The scripts took the following amount of time to generate an equivalent number of samples:

  • pymc3: 425.27 s
  • numpyro: 24.01 s
  • pyro: 34304.32 s

Among the three PPLs, numpyro is dramatically faster, especially in comparison to pyro, which took about 9.5 hours to generate the same number of samples. Disabling the progress bar decreased the run time of pyro and pymc3, but not by more than 10% of total run time. The difference in speed is stark and remarkable!

Given the contrast in computational expense, we wanted to see if using numpyro entailed any sacrifices to the accuracy or to the effective sample size.

The sampled posterior distribution is consistent across the PPLs

For all three PPLs, the time series are well-mixed and the distribution is consistent across the repetitions (Figure 1). The estimated mean values and standard deviations of all the parameter are very consistent (Table 1). For all parameters and all PPLs, the Gelman-Rubin statistic (r_hat) was calculated as 1.0, indicating that the independent chains yielded samples from a consistent posterior distribution.

Figure 1. Histograms and time series of samples generated using pymc3, numpyro, and pyro

  • pymc3:

  • pyro:

  • numpyro:

Table 1. Summary statistics for the posterior distribution of Bayesian parameters

  • pymc3
Parameter mean std
P0 0.088 0.006
Ls 1.119 0.080
DeltaG -8.992 0.076
DeltaH -2.104 0.151
DeltaH_0 -0.000 0.000
log_sigma -14.779 0.168
  • pyro
Parameter mean std
P0 0.09 0.01
Ls 1.12 0.08
DeltaG -8.99 0.08
DeltaH -2.11 0.15
DeltaH_0 -0.00 0.00
log_sigma -14.78 0.17
  • numpyro
Parameter mean std
P0 0.09 0.01
Ls 1.12 0.08
DeltaG -8.99 0.08
DeltaH -2.10 0.15
DeltaH_0 -0.00 0.00
log_sigma -14.78 0.16

Samples converge at a comparable rate

For all three PPLs, the standard deviation of the estimated mean decreased at a comparable rate as a function of the number of samples (Figure 2). The Gelman-Rubin statistic also decreased to 1 at a comparable rate (Figure 3). Although samples from pymc3 arguably converge more slowly than pyro or numpyro, the relatively small number of chains precludes a more conclusive result.

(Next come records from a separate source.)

First-principles data

r2SCAN+rVV10 run on hydroxylated rutile SnO₂(110) with 4.7 on-top OH and 4.7 bridging OH per square nanometre, reaction O-Sn(NMe2)3* + H2O → O-Sn(NMe2)2(OH)* + HNMe2 (co-reactant's ligand exchange; following O-H* + Sn(NMe2)4 → O-Sn(NMe2)3* + HNMe2; the grafted Sn is bonded to one O and one OH of the surface), 1.29 nm² cell (remark: sensitive to the slab's thickness) finished: R(H-N) in the transition-state geometry, new bond = 1.31 Å, R(Sn-O) in the transition-state geometry, new bond = 2.43 Å, R(O-H) in the transition-state geometry, bond broken = 1.18 Å, R(Sn-N) in the transition-state geometry, bond broken = 2.20 Å, lower bound on ν_imag at the transition state = 825 cm^-1
transition-state theory on r2SCAN+rVV10 run on bare W(110), reaction Mo(CO)6 → Mo(CO)5* + CO* at a full inhibitor layer of butyl(dimethylamino)dimethylsilane (bound by SiMe2(nBu)(NMe2) → SiC8H20N* + ½ H2; 2.0 per nm²), less one molecule per cell,, 1.48 nm² cell, gas at 10 Pa (remark: not checked against measurements; from a constrained structure, not a true saddle; with estimated vibrations) finished: log10 of the reverse rate constant in s⁻¹ at 250 °C = 11.9, log10 of the reactive sticking coefficient at 250 °C = 0.0
ωB97M(2)//PBE0-D3(BJ) run on the gas-phase reaction SnBr → Sn + Br (remark: spin-orbit coupling is treated only roughly) finished: bond dissociation enthalpy at 298 K = 311.0 kJ/mol
harmonic transition-state theory on rev-vdW-DF2 run on Ti(NH)Br₃* → Ti(HBr)NBr₂* on N/Ti-terminated TiN(100) (remark: this method missed its lab check on barriers) finished: log10 of the forward rate coefficient in s⁻¹ at 200 °C = -12.4, log10 of the forward rate coefficient in s⁻¹ at 300 °C = -7.7, log10 of the forward rate coefficient in s⁻¹ at 400 °C = -4.5
HSE06 on r2SCAN geometries run on Ga₂O₃ (amorphous), O atom (bonded to 3 Ga at 1.86 to 1.92 Å) (the lower in coupling of 2 such), defect-free, quenched sample 3 (remark: such values missed their lab check; a learned potential made the glass) finished: ¹⁷O quadrupolar coupling constant C_Q = 3.38 MHz
LDA run on noncentrosymmetric orthorhombic Pca2₁ polymorph of HfO₂, (011) film at +2% biaxial strain, single domain, axis 1 the long one and 3 along the polarization as counted from fluorite (remark: not checked against measurements) finished: C44 = 93 GPa, C55 = 86 GPa, C66 = 131 GPa
DD-RSH-CAM run on rhombohedral YOF in R-3m, interstitial Cu (remark: a lower state may be missing; less sure for a partly filled d or f shell; the carriers may be the host's own; a charge may not be stable; the host's gap may be too wide; this method missed its lab check) finished: ε(3+/2+) − Ev = 1.07 eV, Ec − ε(3+/2+) = 7.45 eV
r2SCAN+rVV10 run on otherwise H-covered AlN(0001)-2×2 with N adatoms, reaction Cl* + H* → HCl(g) (recombinative desorption) at an adatom and the nearest rest atom (N-H and Al-Cl), 1.00 nm² cell (remark: not checked against measurements) finished: energy of reaction to the separated products = 4.96 eV
HSE06 on r2SCAN geometries run on GaAs (F-43m) with C on 3.12% of the Ga sites (6.9×10²⁰ cm⁻³), periodic array of neutral dopants, at the undoped r2SCAN lattice, no spin-orbit coupling (remark: not checked against measurements) finished: theoretical energy gap of the pure host crystal = 1.304 eV
r2SCAN ΔSCF on r2SCAN+rVV10 geometries run on α-cristobalite SiO2(101) with 4.9 single silanols per nm², O atom (in C4H10AlO; bonded to C and Al; accepting an H bond from O) of the adsorbed product of the step O-H* + AlMe2(OiPr) → O-AlMe(OiPr)* + CH4, coverage 0.61 per nm² (remark: its lab check passed, but had no case like this; the product may have lower forms) finished: oxygen 1s ionisation energy referred to the adsorbate-free surface's vacuum level after calibration against a single measured line = 536.74 eV, O 1s CLS relative to the substrate component = -1.24 eV, initial-state component of the O 1s binding energy shift with respect to the substrate line = -1.03 eV, relaxation contribution to the O 1s chemical shift with respect to the substrate peak = -0.21 eV
r2SCAN+rVV10 run on Sr-doped polar orthorhombic HfO₂ (Pca2₁) with Sr on 3.12% of cation sites and charge-compensating vacancies on 1.56% of O sites, (111) film at -3% biaxial strain, one quasi-random Hf31SrO63 cell, uniform polarization reversal with oxygen crossing the cation planes, through Pbcm finished: volume per cation site at the transition state = 31.80 Å³, theoretical bandgap energy (at the transition state) = 3.95 eV
HSE06 on r2SCAN geometries run on an extra Cu atom in amorphous GeSe2, charge +1, mean over cells (remark: not checked against measurements; a learned potential made the glass; the guest binds to a flaw of the glass in some cells) finished: energy barrier to migrate 10 Å from the most stable site = 0.85 eV
rev-vdW-DF2 run on Ru(101̄1) with adsorbed CH₃NHC finished: shortest interfacial C–Ru bond, adsorbate C to surface Ru = 2.07 Å, shortest interfacial N–Ru bond, adsorbate N to surface Ru = 2.39 Å, length of the longest C-N bond within the adsorbed species = 1.47 Å, r(N–H) within the adsorbate = 1.02 Å, r(C–H) within the adsorbate = 1.10 Å
transition-state theory on RPBE//r2SCAN+rVV10 run on non-crystalline Si₃N₄ with areal densities of 4.3 fluorine atoms/nm² and 4.3 NH groups/nm², etch step (*N)SiF3 + HF(g) + HF(g) → *NH + HF(g) + SiF4(g) (HF breaking the last Si-N back bond, with a second HF as the proton's relay; once the site has reacted with 2 HF), at the Si that starts bonded to F at 1.57, F at 1.57, F at 1.58 and N at 1.68 Å, whose 1.68 Å bond breaks, 1.16 nm² cell (remark: r2SCAN+rVV10 missed its lab check on barriers; a higher saddle may lie on the way; a lower adsorbed state, with the proton already passed, may exist; its edge-sharing tetrahedra may be unusually reactive; one patch of a glass that a learned potential made; one site of one small amorphous model; the reference surface relaxed to a lower form; the surface is metastable, as it has a lower form) finished: decadic logarithm of the barrier-crossing rate constant in s⁻¹ from the adsorbed state at 25 °C = -8.1, decadic logarithm of the barrier-crossing rate constant in s⁻¹ from the adsorbed state at 250 °C = 0.1
r2SCAN with semicore states run on amorphous oxide of In and Ga in the atomic ratio 1:2, O atom (bonded to 2 In and 2 Ga at 1.93 to 2.26 Å), defect-free, quenched sample 2 (remark: such values missed their lab check; a learned potential made the glass) finished: ¹⁷O quadrupolar coupling constant C_Q = 2.17 MHz
HSE06 run on m-ZrO₂ (P21/c) with Ce on 6.25% of cation sites, arranged so the dopants fill neighbouring cation planes in turn, the planes normal to the polar phase's b axis, stress-free, Zr30Ce2O64 cell (remark: not checked against measurements) finished: shortest axis of the pseudocubic unit cell = 5.178 Å, intermediate axis length of the pseudocubic unit cell = 5.212 Å, longest pseudocubic lattice constant = 5.350 Å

Figure 2. Convergence of the mean value of each parameter

For each chain, the mean value of each parameter was estimated as a function of the number of samples. The plots show the mean (left) and standard deviation (right) of these estimates across the independent chains.

Figure 3. Gelman-Rubin Statistic

The Gelman-Rubin statistic was plotted as a function of the number of samples using Arviz.

Conclusions

For the Bayesian analysis of ITC data, numpyro is orders of magnitude faster than pyro and pymc3. There are no apparent caveats to using the PPL.